By Matteo Grazzi and Leonardo Ortega

After 20 years, 8 books, 7 movies, 1 theatre play, and more than 300 other officially licensed products, the net worth of the Harry Potter franchise is estimated in around 25 billion dollars (and counting). This amount, that is almost equivalent to the entire GDP of Trinidad and Tobago, is just one of many examples of the economic potential of the activities based on creativity, also known as “creative economy” or “orange economy”.

In 2014, the creative industry in UK generated 84 billion of pounds (around 130 billion dollars) in a context of low economic growth, which correspond to 5.2% of the GDP and 5.8% of the employment.

This phenomenon is not limited to developed countries. In every Latin America and Caribbean country there are many successful cases. For instance, the Caribbean is well known by two important creative contributions that are based on their cultural heritage. On one hand, the Caribbean music has spread all over the world. Music genres such as mento, ska, and reggae rose in the region. On the other hand, the Carnivals are world-class creative events that combine many creatives activities such as music, masquerade bands, costumes, performing arts, among others.

These activities, together with many others based on talent and creativity, explain why the creative industry in the Caribbean is one of the most important economic activity.

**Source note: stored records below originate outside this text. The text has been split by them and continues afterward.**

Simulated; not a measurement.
{"series": "Thermal ALD on Ru(0001) with AlH3(N(CH3)3)", "what_changes": "the metal's precursor", "about": "These values are gathered from the members' own records, and the series may have further members that aren't given here. A pair of members is compared in the methods that have both. The methods disagree on it if two put it in opposite orders, each by more than any stated margin, and it's otherwise too close to tell if one is within that margin. Signs are counted likewise. A percentage is null where the mean size is within the margin. Agreement between methods doesn't show that they're right.", "quantities": [{"quantity": "the lowest temperature at which one dose of the precursor by itself leaves a C atom a nm² in broken ligands, in K", "methods_and_checks": ["Our own mean-field simulations of thermal ALD on one face of the film, every 25 °C from 50 to 650 °C, with rate constants from plane-wave DFT: rev-vdW-DF2's structures and vibrations, and each functional's single points. Doses are 10 Pa of the precursor for 2 s and 100 Pa of each co-reactant for 10 s. optB88-vdW is close kin to rev-vdW-DF2, and RPBE has no dispersion, which can give a molecule a false barrier to landing. The model has only the film's own surface and buries free carbon only where a quantity says so, so it can miss the decomposition that ends a real window. It assumes that by-products never return, so that an uphill cycle can run, that a dose of Si or B limits itself, and that just one layer of a compound film can react in a cycle, and mixes freely. It also assumes that H and a co-reactant's own species don't crowd the precursor's, though in DFT's layers they do. Many windows rest on that, so a note gives rev-vdW-DF2's value with shared crowding where it differs. Each cycle has its own list of steps, whose choice can change a carbon-bearing precursor's growth hundreds of times, and decide whether there is any. A full layer can jam, since a step's products need their whole size in it, which can give a false lack of growth. Growth can be very sensitive to those sizes: making one residue 7% smaller cut one cycle's a hundredfold, and giving fragments that differ only in H their own sizes, in place of one, moved some onsets by over 200 K, in several functionals alike. Growth counts as the film's where it's near its composition, the precursor doesn't go on depositing with its residues, and no one foreign solid stays favoured, with over one atom a nm² of its foreign elements on the face, through all the doses (in unlimited growth, the precursor's). One usually is after some dose, so a real film may be impure. All four functionals put every checked deposition from a halide, a carbonyl or RuO4 too far uphill, by about half of its enthalpy's mean 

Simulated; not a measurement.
{"material": "Pt₂Sn₃ on Si(111)", "family": "metallic compounds on silicon and germanium", "design": {"semiconductor": "Si", "face": "(111)", "contact": "Pt2Sn3"}, "name": "Pt₂Sn₃ on Si(111)", "semiconductor": "Si", "semiconductor_face": "(111)", "contact": "Pt2Sn3", "contact_structure": "relaxed from COD 1522860", "contact_space_group": "P6_3/mmc", "spin": "none, so any magnetic order is left out", "terminating_element": null, "segregated_element": null, "method": "Periodic cells of alternating semiconductor and contact, each with two interfaces and its own orientation of the contact, which takes the strain. The learned potential PET-MAD chose each cell's endings and arrangement. Our DFT code then relaxed all but the semiconductor's middle in r²SCAN (PAW, 480 eV). A barrier joins r²SCAN's Fermi level to the bulk's HSE06 band edges through the electrostatic potential in that middle, with spin–orbit coupling in the valence edge. It and the interface energy are means of the cell's two interfaces. The interface energy is against the bulk semiconductor and the strained contact, whose strain energy is the learned potential's, at the chemical potentials given, which are in the middle of any range that is left free, and against the pure element for any added atoms. That with no reservoir has each cell at the potentials that favour it least, of those that the two crystals allow. A relaxation has settled once its forces are under 0.12 eV/Å and the next step promises under 0.03 eV, or once they are under 0.35 eV/Å and two steps have gained under 0.03 eV.", "check_against_measurements": {"summary": "This method failed its comparison with measurements on such contacts. Against published barriers of 12 compound contacts on Si and Ge, half of them sputtered nitrides and most with one reading, it was 0.30 eV off (root mean square). The difference between two contacts was 0.36 eV off, which is worse than the 0.26 eV of predicting none, and had the right sign in only 7 of 18 pairs that differ by 0.2 eV or more. Three of the nitrides, including the worst miss, had an amorphous layer at the interface, which the calculation lacks, but it fails without them too. SiGe and interface energies are unchecked. So these values are this method's, and aren't known to be a real contact's.", "properties": {}}, "notes": ["with one cell, the barrier is that of the arrangement found, and another search could give a different one", "every interface is clean and at 0 K; the search lets the outer 3 to 4 Å of each crystal mix, which for a reactive metal can take up most or all of the contact, as that may be only 11 Å thick", "the search is short and can miss the lowest arrangement, and the barriers have no image lowering or band bending", "the k-mesh is shifted to leave out the zone's centre, so states at a band's very edge aren't sampled; a negative barrier means that the Fermi level lies in the band, and its size is rough", "VASP supplied the band edges' small steps from the k-mesh to the true extrema, and the spin–orbit shift"], "electron_barrier_eV": 0.54, "hole_barrier_eV": 0.58, "hse06_band_gap_eV": 1.12, "interface_energy_J_per_m2": 0.54, "interface_energy_with_no_reservoir_J_per_m2": 1.34, "values_are": "means over the cells", "cells_without_a_result": 0, "barrier_standard_error_eV": 0.14, "barrier_standard_error_is": "from the 0.14 eV by which such a contact's cells usually scatter", "chemical_potentials_against_the_elements_eV": {"Si": 0.0, "Pt": -0.73, "Sn": -0.49}, "cells": [{"contact_face": "(0001)", "contact_strains_percent": [1.6, 1.6], "area_angstrom2": 51.3, "formula": "Pt27Si60Sn30", "electron_barrier_eV": 0.54, "hole_barrier_eV": 0.58, "interface_energy_J_per_m2": 0.54, "rough_electron_barriers_at_the_semiconductors_upper_and_lower_faces_from_the_field_in_its_middle_eV": [0.64, 0.44], "depth_of_the_deepest_atom_whose_bonding_differs_from_the_bulks_angstrom": 3.9, "k_mesh": [4, 4, 1], "largest_force_eV_per_angstrom": 0.116, "relaxation_settled": true, "thickest_mixed_layer_angstrom": 1.5, "contact_atoms": 57, "contact_atoms_over_3.6_angstrom_from_the_semiconductors": 42, "structure_from_the_learned_potential": {"lattice_angstrom": [[7.693, 0.0, 0.0], [-3.846, 6.662, 0.0], [-3.712, 1.075, 46.536]], "species": ["Pt", "Pt", "Pt", "Sn", "Sn", "Sn", "Pt", "Pt", "Pt", "Pt", "Si", "Si", "Si", "Si", "Si", "Si", "Pt", "Si", "Si", "Si", "Si", "Si", "Si", "Si", "Si", "Si", "Si", "Si", "Si", "Si", "Si", "Si", "Si", "Si", "Si", "Si", "Si", "Si", "Si", "Si", "Si", "Si", "Si", "Si", "Si", "Si", "Si", "Si", "Si", "Si", "Si", "Si", "Si", "Si", "Si", "Si", "Si", "Si", "Si", "Si", "Si", "Si", "Si", "Si", "Si", "Pt", "Si", "Si", "Si", "Si", "Si", "Si", "Pt", "Pt", "Pt", "Sn", "Sn", "Sn", "Pt", "Pt", "Pt", "Sn", "Sn", "Sn", "Sn", "Sn", "Sn", "Pt", "Pt", "Pt", "Sn", "Sn", "Sn", "Pt", "Pt", "Pt", "Sn", "Sn", "Sn", "Sn", "Sn", "Sn", "Pt", "Pt", "Pt", "Sn", "Sn", "Sn", "Pt", "Pt", "Pt", "Sn", "Sn", "Sn", "Sn", "Sn", "Sn"], "cartesian_positions_angstrom": [[5.914, 2.712, -15.232], [1.994, 5.028, -14.973], [2.004, 0.56, -14.945], [0.709, 2.796, -13.933], [4.551, 0.578, -13.937], [4.385, 5.165, -13.616], [5.326, 2.857, -12.582], [1.651, 0.6, -12.025], [2.098, 6.066, -11.802], [-0.01, 4.071, -11.607], [3.331, 2.232, -11.508], [-0.489, 1.611, -11.482], [-0.249, 6.352, -10.787], [2.117, 3.972, -10.591], [4.144, 5.934, -10.481], [-2.118, 4.018, -10.49], [5.163, 1.554, -10.002], [-0.062, 6.668, -8.373], [1.947, 3.42, -8.283], [-3.751, 6.576, -8.223], [5.775, 3.302, -8.206], [5.816, 1.007, -7.531], [1.939, 1.168, -7.496], [0.016, 4.459, -7.472], [3.877, 4.402, -7.386], [1.923, 1.11, -5.104], [0.0, 4.442, -5.104], [5.77, 1.11, -5.104], [3.846, 4.442, -5.104], [3.846, 2.221, -4.318], [1.923, 5.552, -4.318], [0.0, 2.221, -4.318], [-1.923, 5.552, -4.318], [3.846, 2.221, -1.963], [1.923, 5.552, -1.963], [0.0, 2.221, -1.963], [-1.923, 5.552, -1.963], [-1.923, 3.331, -1.178], [-3.846, 6.662, -1.178], [1.923, 3.331, -1.178], [0.0, 6.662, -1.178], [-1.923, 3.331, 1.178], [-3.846, 6.662, 1.178], [1.923, 3.331, 1.178], [0.0, 6.662, 1.178], [0.0, 4.442, 1.963], [1.923, 1.11, 1.963], [3.846, 4.442, 1.963], [5.77, 1.11, 1.963], [0.0, 4.442, 4.318], [1.923, 1.11, 4.318], [3.846, 4.442, 4.318], [5.77, 1.11, 4.318], [1.923, 5.552, 5.104], [3.846, 2.221, 5.104], [-1.923, 5.552, 5.104], [0.0, 2.221, 5.104], [-0.016, 2.274, 7.421], [-1.886, 5.533, 7.428], [2.004, 5.605, 7.514], [3.776, 2.197, 7.544], [5.721, 3.314, 8.186], [0.12, 0.077, 8.188], [0.008, 6.593, 8.323], [1.839, 3.38, 8.352], [1.283, 5.385, 10.107], [0.75, 0.455, 10.432], [5.535, 3.266, 10.511], [1.211, 2.849, 10.778], [-0.888, 6.33, 10.967], [3.372, 4.187, 11.093], [5.298, 0.972, 11.145], [-0.572, 4.155, 11.999], [3.221, 1.908, 12.025], [3.158, 6.341, 12.142], [0.732, 1.715, 13.445], [4.736, 3.978, 13.551], [0.815, 6.079, 13.651], [-0.419, 3.852, 14.858], [3.47, 1.637, 14.828], [3.463, 6.075, 14.914], [6.0, 1.643, 15.795], [2.158, 3.838, 15.773], [-1.687, 6.126, 15.802], [3.428, 6.094, 17.666], [3.436, 1.669, 17.648], [-0.42, 3.885, 17.64], [5.994, 1.668, 18.553], [2.138, 3.88, 18.545], [-1.692, 6.112, 18.554], [0.864, 1.647, 19.941], [4.713, 3.87, 19.944], [0.868, 6.086, 19.942], [5.995, 1.625, 21.333], [2.148, 3.849, 21.328], [-1.7, 6.068, 21.333], [3.43, 6.073, 22.241], [3.429, 1.63, 22.238], [-0.418, 3.85, 22.24], [5.994, 1.633, 24.099], [2.148, 3.855, 24.089], [-1.697, 6.074, 24.1], [3.427, 6.066, 25.009], [3.427, 1.64, 25.008], [-0.405, 3.852, 25.012], [0.861, 1.644, 26.387], [4.7, 3.86, 26.388], [0.86, 6.076, 26.393], [3.413, 6.114, 27.79], [3.437, 1.605, 27.786], [-0.458, 3.884, 27.797], [6.0, 1.663, 28.716], [2.144, 3.85, 28.608], [-1.741, 6.081, 28.703], [3.37, 6.092, 30.558], [3.465, 1.583, 30.519], [-0.412, 3.898, 30.573]]}, "structure_relaxed_in_r2scan": {"lattice_angstrom": [[7.693, 0.0, 0.0], [-3.846, 6.662, 0.0], [-3.626, 1.144, 46.535]], "species": ["Pt", "Pt", "Pt", "Sn", "Sn", "Sn", "Pt", "Pt", "Pt", "Pt", "Si", "Si", "Si", "Si", "Si", "Si", "Pt", "Si", "Si", "Si", "Si", "Si", "Si", "Si", "Si", "Si", "Si", "Si", "Si", "Si", "Si", "Si", "Si", "Si", "Si", "Si", "Si", "Si", "Si", "Si", "Si", "Si", "Si", "Si", "Si", "Si", "Si", "Si", "Si", "Si", "Si", "Si", "Si", "Si", "Si", "Si", "Si", "Si", "Si", "Si", "Si", "Si", "Si", "Si", "Si", "Pt", "Si", "Si", "Si", "Si", "Si", "Si", "Pt", "Pt", "Pt", "Sn", "Sn", "Sn", "Pt", "Pt", "Pt", "Sn", "Sn", "Sn", "Sn", "Sn", "Sn", "Pt", "Pt", "Pt", "Sn", "Sn", "Sn", "Pt", "Pt", "Pt", "Sn", "Sn", "Sn", "Sn", "Sn", "Sn", "Pt", "Pt", "Pt", "Sn", "Sn", "Sn", "Pt", "Pt", "Pt", "Sn", "Sn", "Sn", "Sn", "Sn", "Sn"], "cartesian_positions_angstrom": [[5.836, 2.651, -15.237], [1.909, 4.989, -14.918], [1.935, 0.527, -14.979], [0.592, 2.735, -13.927], [4.476, 0.562, -13.904], [4.345, 5.089, -13.603], [5.341, 2.793, -12.537], [1.738, 0.549, -12.104], [2.132, 6.04, -11.835], [-0.008, 4.078, -11.594], [3.322, 2.228, -11.471], [-0.443, 1.59, -11.436], [-0.223, 6.337, -10.782], [2.115, 3.979, -10.593], [4.166, 5.939, -10.497], [-2.103, 4.022, -10.475], [5.152, 1.508, -10.013], [-0.042, 6.68, -8.363], [1.962, 3.432, -8.279], [-3.755, 6.6, -8.243], [5.794, 3.317, -8.211], [5.83, 1.036, -7.515], [1.946, 1.172, -7.504], [0.029, 4.471, -7.466], [3.893, 4.42, -7.395], [1.923, 1.11, -5.104], [0.0, 4.442, -5.104], [5.77, 1.11, -5.104], [3.846, 4.442, -5.104], [3.846, 2.221, -4.318], [1.923, 5.552, -4.318], [0.0, 2.221, -4.318], [-1.923, 5.552, -4.318], [3.846, 2.221, -1.963], [1.923, 5.552, -1.963], [0.0, 2.221, -1.963], [-1.923, 5.552, -1.963], [-1.923, 3.331, -1.178], [-3.846, 6.662, -1.178], [1.923, 3.331, -1.178], [0.0, 6.662, -1.178], [-1.923, 3.331, 1.178], [-3.846, 6.662, 1.178], [1.923, 3.331, 1.178], [0.0, 6.662, 1.178], [0.0, 4.442, 1.963], [1.923, 1.11, 1.963], [3.846, 4.442, 1.963], [5.77, 1.11, 1.963], [0.0, 4.442, 4.318], [1.923, 1.11, 4.318], [3.846, 4.442, 4.318], [5.77, 1.11, 4.318], [1.923, 5.552, 5.104], [3.846, 2.221, 5.104], [-1.923, 5.552, 5.104], [0.0, 2.221, 5.104], [0.013, 2.258, 7.42], [-1.878, 5.526, 7.422], [1.998, 5.576, 7.505], [3.803, 2.175, 7.549], [5.754, 3.311, 8.182], [0.103, 0.052, 8.182], [0.011, 6.575, 8.337], [1.871, 3.349, 8.361], [1.358, 5.362, 10.09], [0.773, 0.414, 10.424], [5.588, 3.258, 10.504], [1.25, 2.81, 10.784], [-0.862, 6.268, 10.894], [3.402, 4.073, 11.137], [5.324, 0.964, 11.13], [-0.509, 4.128, 11.99], [3.259, 1.744, 12.098], [3.156, 6.282, 12.118], [0.674, 1.736, 13.444], [4.713, 4.04, 13.569], [0.763, 6.151, 13.615], [-0.475, 3.918, 14.832], [3.414, 1.73, 14.858], [3.392, 6.119, 14.896], [5.972, 1.711, 15.814], [2.106, 3.904, 15.799], [-1.732, 6.196, 15.794], [3.405, 6.145, 17.644], [3.422, 1.745, 17.65], [-0.442, 3.946, 17.628], [5.991, 1.724, 18.553], [2.12, 3.947, 18.562], [-1.709, 6.189, 18.532], [0.85, 1.674, 19.942], [4.698, 3.888, 19.963], [0.862, 6.107, 19.961], [6.002, 1.658, 21.333], [2.164, 3.859, 21.342], [-1.68, 6.088, 21.314], [3.44, 6.095, 22.23], [3.438, 1.635, 22.249], [-0.41, 3.867, 22.245], [5.992, 1.625, 24.097], [2.146, 3.836, 24.095], [-1.698, 6.054, 24.098], [3.418, 6.04, 24.984], [3.419, 1.614, 25.008], [-0.414, 3.825, 25.022], [0.855, 1.636, 26.371], [4.694, 3.85, 26.379], [0.862, 6.069, 26.369], [3.391, 6.103, 27.768], [3.396, 1.561, 27.79], [-0.48, 3.876, 27.807], [5.979, 1.66, 28.716], [2.138, 3.848, 28.615], [-1.781, 6.068, 28.736], [3.366, 6.101, 30.561], [3.462, 1.59, 30.518], [-0.399, 3.932, 30.563]]}}], "notes_on_the_results": {"notes": ["the search could add or remove atoms at the chemical potentials given, as if from a reservoir, and the interface energy includes what that gained; had the two crystals been their only source, with pure elements left over, the same cells would give 1.34 J/m², or less if those elements reacted in turn"]}, "run_times": ["structure search with the learned potential PET-MAD (117 atoms): 741 s on 16 vCPUs (AMD EPYC).", "r²SCAN relaxation in our DFT code (117 atoms): 79 s on 16 vCPUs (AMD EPYC).", "r²SCAN single point in our DFT code (117 atoms): 399 s on 16 vCPUs (AMD EPYC)."]}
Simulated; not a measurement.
{"material": "amorphous Hf₄₀Ti₃₈Al₂₂ oxide", "family": "amorphous high-κ oxides", "design": {"base": "Hf", "second": "Al", "second_percent": 22, "third": "Ti", "third_percent": 38, "fourth": null, "fourth_percent": 0, "nitrogen": 0}, "nominal_atomic_percent": {"Al": 7.61, "Hf": 13.84, "O": 65.4, "Ti": 13.15}, "method": "One cell of this glass, which learned potentials quenched from the melt and DFT then relaxed. One cell's values scatter about the glass's. Springs kept the hot anions from pairing. So fast a quench leaves more disorder than a real glass has, and the composition may really crystallise or unmix. VASP then calculated the cells in r²SCAN+rVV10 at one k-point, without spin. A cell counts as relaxed if no force is over 0.15 eV/Å. A learned potential proposes how the ions follow a strain or a field, and directions in which it slides are pinned. That can leave one cell's modulus a fifth too high. The moduli are Voigt's averages, an upper bound. Neighbours are counted within 1.32 times the cation's usual distance to its three nearest anions, and their means are over the cations. The mean bond length averages each kind of bond's median. The formation energy is from the elements' crystals and molecules, whose runs had their own cutoff and k-meshes, with no correction. The electrons' responses are plain r²SCAN's. The spectrum is of independent electrons on a finer mesh, with the empty bands raised by HSE06's shift. Tauc's line is fitted where α is 30,000 to 200,000 per cm, and no gap is given where it ends well below the cells' lowest transitions. The index is at 633 nm, from ε∞ in a finite field, with that spectrum's dispersion.", "check_against_measurements": {"summary": "Against measurements on dense films and bulk glasses of oxides and oxynitrides, this method's mean error, and its root-mean-square error in a change, were: density 1% low and 5% (45 cases); Young's modulus 18% low and 21% (29 cases); index 1% high and 3% (34 cases); dielectric constant κ 3% low and 37% (76 cases); Tauc gap 13% low and 23% (31 cases, and 1 with no value). Over amorphous materials of all sorts, they were 1% high and 2% for 50 bond lengths, and 1% high and 13% for 53 coordination numbers. No formation energy or thermal conductivity was compared.", "properties": {"density": {"bar": "met", "least_change_taken_as_resolved": "12%"}, "Young's modulus": {"bar": "missed, with an error in a change of 21% (23% among films), against a bar of 11% and 64% for predicting no change", "least_change_taken_as_resolved": "26%"}, "refractive index": {"bar": "missed, with an error in a change of 4.1% among films, against a bar of 3.5% and 19% for predicting no change", "least_change_taken_as_resolved": "7%"}, "dielectric constant κ": {"bar": "missed, with an error in a change of 37% (45% among films), against a bar of 15% and 90% for predicting no change", "least_change_taken_as_resolved": "57%"}, "Tauc gap": {"bar": "missed, with an error in a change of 23%, against a bar of 9% and 39% for predicting no change", "least_change_taken_as_resolved": "26%"}, "mean bond length": {"bar": "missed, with an error in a change of 2.7% among films, against a bar of 2% and 22% for predicting no change", "least_change_taken_as_resolved": "4%"}, "mean coordination number": {"bar": "missed, with an error in a change of 13% (15% among films), against a bar of 10% and 69% for predicting no change", "least_change_taken_as_resolved": "17%"}}}, "atoms_in_the_cell": {"Al": 8, "Hf": 14, "O": 66, "Ti": 13}, "density_g_per_cm3": 5.791, "youngs_modulus_gpa": 108.743, "mean_coordination": 5.429, "mean_bond_length_angstrom": 1.973, "formation_energy_ev_per_atom": -3.448, "bulk_modulus_gpa": 102.747, "shear_modulus_gpa": 41.078, "failures": [], "structure_from_the_learned_potential": {"cubic_cell_side_angstrom": 10.8, "positions_angstrom": {"Al": [[3.943, 4.388, 7.397], [8.122, 2.611, 9.33], [3.189, 6.274, 3.835], [1.735, 5.621, 8.7], [7.233, 7.26, 8.036], [4.433, 3.42, 2.169], [7.762, 9.191, 5.53], [9.345, 8.097, 3.34]], "Hf": [[6.326, 5.732, 2.389], [10.496, 8.042, 9.335], [2.46, 10.208, 3.93], [10.242, 0.54, 9.552], [8.839, 5.437, 0.25], [9.333, 5.136, 7.63], [0.562, 6.793, 1.757], [5.276, 0.598, 10.783], [5.919, 8.233, 0.454], [3.953, 2.695, 4.985], [9.129, 1.771, 6.399], [1.628, 1.516, 7.145], [5.071, 8.64, 4.231], [8.989, 4.399, 3.831]], "O": [[3.124, 5.927, 7.66], [4.466, 2.32, 0.649], [6.051, 0.312, 1.825], [6.59, 1.999, 10.051], [7.14, 5.295, 4.238], [5.23, 1.393, 5.875], [9.825, 10.761, 0.897], [7.564, 8.882, 7.267], [3.317, 8.587, 8.486], [6.672, 8.218, 9.409], [1.851, 8.277, 1.029], [0.912, 1.956, 9.053], [7.979, 0.901, 3.092], [8.821, 6.763, 8.827], [0.805, 9.796, 10.098], [4.325, 7.125, 10.686], [1.979, 4.292, 9.764], [5.361, 4.536, 1.08], [0.034, 8.698, 2.612], [9.831, 5.149, 5.59], [0.027, 0.237, 7.436], [8.12, 8.977, 2.404], [9.29, 8.427, 5.029], [1.48, 7.062, 9.625], [6.699, 7.702, 5.08], [8.861, 10.674, 5.842], [8.562, 3.288, 7.71], [9.186, 9.556, 9.323], [2.595, 1.122, 5.229], [3.029, 8.195, 3.693], [4.749, 3.881, 8.831], [0.181, 3.745, 3.762], [4.54, 5.17, 3.265], [7.532, 5.852, 6.891], [0.001, 8.147, 7.377], [1.064, 9.709, 5.261], [2.042, 5.451, 4.956], [0.157, 2.617, 6.199], [9.532, 2.283, 10.357], [9.949, 7.213, 0.344], [5.729, 10.793, 8.586], [4.398, 10.529, 3.608], [5.389, 2.536, 3.447], [5.527, 6.935, 7.507], [1.715, 0.078, 2.237], [0.602, 5.165, 7.424], [10.076, 4.693, 9.545], [7.188, 6.641, 0.73], [5.594, 7.687, 2.471], [4.267, 9.649, 0.118], [2.694, 3.321, 6.65], [7.059, 10.152, 10.784], [4.285, 9.314, 6.154], [7.451, 4.288, 9.948], [8.089, 4.537, 1.974], [1.181, 2.628, 1.07], [8.399, 0.936, 8.444], [2.102, 5.677, 2.408], [9.751, 6.416, 3.058], [8.448, 2.801, 4.89], [10.783, 4.841, 1.156], [5.004, 4.323, 5.985], [6.539, 10.115, 4.68], [2.93, 3.113, 3.123], [3.271, 0.719, 7.962], [4.349, 6.853, 5.244]], "Ti": [[6.125, 5.938, 5.663], [6.193, 0.815, 3.603], [8.096, 10.594, 1.664], [3.943, 7.594, 7.126], [0.539, 3.391, 10.318], [10.445, 9.483, 6.232], [1.334, 3.854, 2.368], [4.655, 0.115, 7.081], [0.692, 9.825, 1.26], [3.03, 8.253, 10.294], [0.789, 4.459, 5.667], [7.433, 9.945, 8.832], [5.677, 3.625, 10.287]]}}, "structure_relaxed_by_dft": {"cubic_cell_side_angstrom": 10.8, "positions_angstrom": {"Al": [[3.947, 4.386, 7.397], [8.12, 2.616, 9.327], [3.194, 6.262, 3.841], [1.74, 5.634, 8.693], [7.228, 7.251, 8.04], [4.43, 3.42, 2.163], [7.754, 9.192, 5.539], [9.335, 8.103, 3.324]], "Hf": [[6.335, 5.726, 2.392], [10.494, 8.044, 9.339], [2.459, 10.209, 3.931], [10.249, 0.55, 9.548], [8.843, 5.429, 0.27], [9.331, 5.141, 7.638], [0.565, 6.795, 1.758], [5.268, 0.605, 10.764], [5.953, 8.246, 0.469], [3.952, 2.712, 4.981], [9.132, 1.77, 6.414], [1.636, 1.506, 7.132], [5.074, 8.633, 4.224], [8.975, 4.386, 3.848]], "O": [[3.128, 5.922, 7.653], [4.462, 2.32, 0.647], [6.058, 0.309, 1.809], [6.592, 2.002, 10.051], [7.148, 5.307, 4.243], [5.219, 1.393, 5.87], [9.823, 10.77, 0.887], [7.56, 8.87, 7.275], [3.343, 8.577, 8.495], [6.674, 8.205, 9.416], [1.851, 8.275, 1.029], [0.921, 1.958, 9.05], [7.976, 0.888, 3.098], [8.828, 6.777, 8.814], [0.8, 9.802, 10.098], [4.347, 7.122, 10.717], [1.983, 4.307, 9.761], [5.375, 4.528, 1.083], [0.031, 8.7, 2.602], [9.823, 5.151, 5.594], [0.016, 0.253, 7.429], [8.11, 8.979, 2.376], [9.283, 8.446, 5.011], [1.486, 7.075, 9.618], [6.699, 7.704, 5.091], [8.84, 10.673, 5.866], [8.572, 3.286, 7.714], [9.191, 9.563, 9.321], [2.589, 1.132, 5.222], [3.025, 8.192, 3.703], [4.771, 3.897, 8.826], [0.166, 3.747, 3.768], [4.546, 5.163, 3.264], [7.525, 5.838, 6.906], [10.791, 8.153, 7.374], [1.055, 9.728, 5.264], [2.06, 5.417, 4.96], [0.163, 2.621, 6.197], [9.533, 2.292, 10.354], [9.959, 7.202, 0.332], [5.732, 10.795, 8.58], [4.398, 10.53, 3.601], [5.378, 2.526, 3.438], [5.525, 6.932, 7.493], [1.723, 0.077, 2.233], [0.599, 5.187, 7.424], [10.075, 4.7, 9.544], [7.204, 6.636, 0.738], [5.603, 7.68, 2.477], [4.278, 9.644, 0.109], [2.701, 3.306, 6.676], [7.048, 10.149, 10.769], [4.267, 9.307, 6.146], [7.465, 4.282, 9.949], [8.09, 4.516, 1.981], [1.18, 2.63, 1.07], [8.393, 0.937, 8.453], [2.101, 5.675, 2.418], [9.736, 6.418, 3.043], [8.435, 2.789, 4.901], [10.791, 4.842, 1.157], [4.993, 4.324, 5.977], [6.532, 10.106, 4.679], [2.927, 3.121, 3.125], [3.269, 0.7, 7.96], [4.359, 6.846, 5.237]], "Ti": [[6.122, 5.943, 5.67], [6.17, 0.804, 3.598], [8.094, 10.612, 1.657], [3.932, 7.598, 7.127], [0.544, 3.398, 10.314], [10.433, 9.487, 6.234], [1.324, 3.854, 2.374], [4.657, 0.107, 7.07], [0.689, 9.833, 1.253], [3.056, 8.247, 10.316], [0.78, 4.455, 5.677], [7.437, 9.945, 8.835], [5.686, 3.63, 10.291]]}}, "run_times": ["melt and quench on the learned potential PET-MAD-S 1.6 (with VASP's single points, to correct its pressure), 6 runs (96 to 104 atoms): 5,300 to 8,952 s each on 4 vCPUs (AMD EPYC).", "r²SCAN+rVV10 relaxation in VASP, 6 runs (96 to 104 atoms): 266 to 1,797 s each on 16 vCPUs (AMD EPYC, Intel Xeon).", "r²SCAN response to a field in VASP, 4 runs (101 to 104 atoms): 833 to 1,946 s each on 16 vCPUs (AMD EPYC, Intel Xeon).", "r²SCAN+rVV10 force constants in VASP, 4 runs (101 to 104 atoms): 355 to 1,675 s each on 16 vCPUs (AMD EPYC).", "r²SCAN+rVV10 elastic constants in VASP, 6 runs (96 to 104 atoms): 1,195 to 2,532 s each on 16 vCPUs (AMD EPYC).", "HSE06 levels in VASP, 4 runs (101 to 104 atoms): 175 to 386 s each on 16 vCPUs (AMD EPYC, Intel Xeon).", "r²SCAN optical spectrum in VASP, 4 runs (101 to 104 atoms): 768 to 999 s each on 16 vCPUs (AMD EPYC, Intel Xeon)."]}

In Trinidad and Tobago, according to WIPO, the copyright-based industries[1] contributed approximately the 5% of total GDP and employment of the country. In the case of smaller islands, these figures can be even higher. For example, in Saint Lucia, these industries represented the 8% of the GDP.

 

The creative economy

The cultural economy is divided into those activities related to traditions and heritage, and those that belong to what is known as cultural industries. In addition, the creative industry only considers industries where the value of the final output is mainly due to its creative content, while the activities of creative support form another category.

 

Innovation and the Creative Economy

Despite the benefits of the creative economy, this sector has still a limited role in the development strategies in emerging economies, such as those in Latin America and the Caribbean. Even more, it is still uncommon to associate this phenomenon with the innovation process.

Innovation is traditionally related to the science and technology activities. If we imagine an innovative firm, we probably think of scientists conducting experiments, engineers building prototypes in laboratories, or programmers in front of their computers. It is hardly associated with a photographer, a film director or a fashion designer. However, if we think carefully on what are the fundamental elements of the concept of innovation perhaps the distance between innovation and the creative economy is not as great as it seems at first glance.

Innovation is characterized by two key elements: novelty and value added. And creative activities are not only novel by nature, but they also generate value for those who enjoy their products. The only difference here is that this value added is not related to functional changes as in the case of traditional innovation, but it is due to aesthetic improvements or a new experience for the user. This concept is known in the literature as soft innovation.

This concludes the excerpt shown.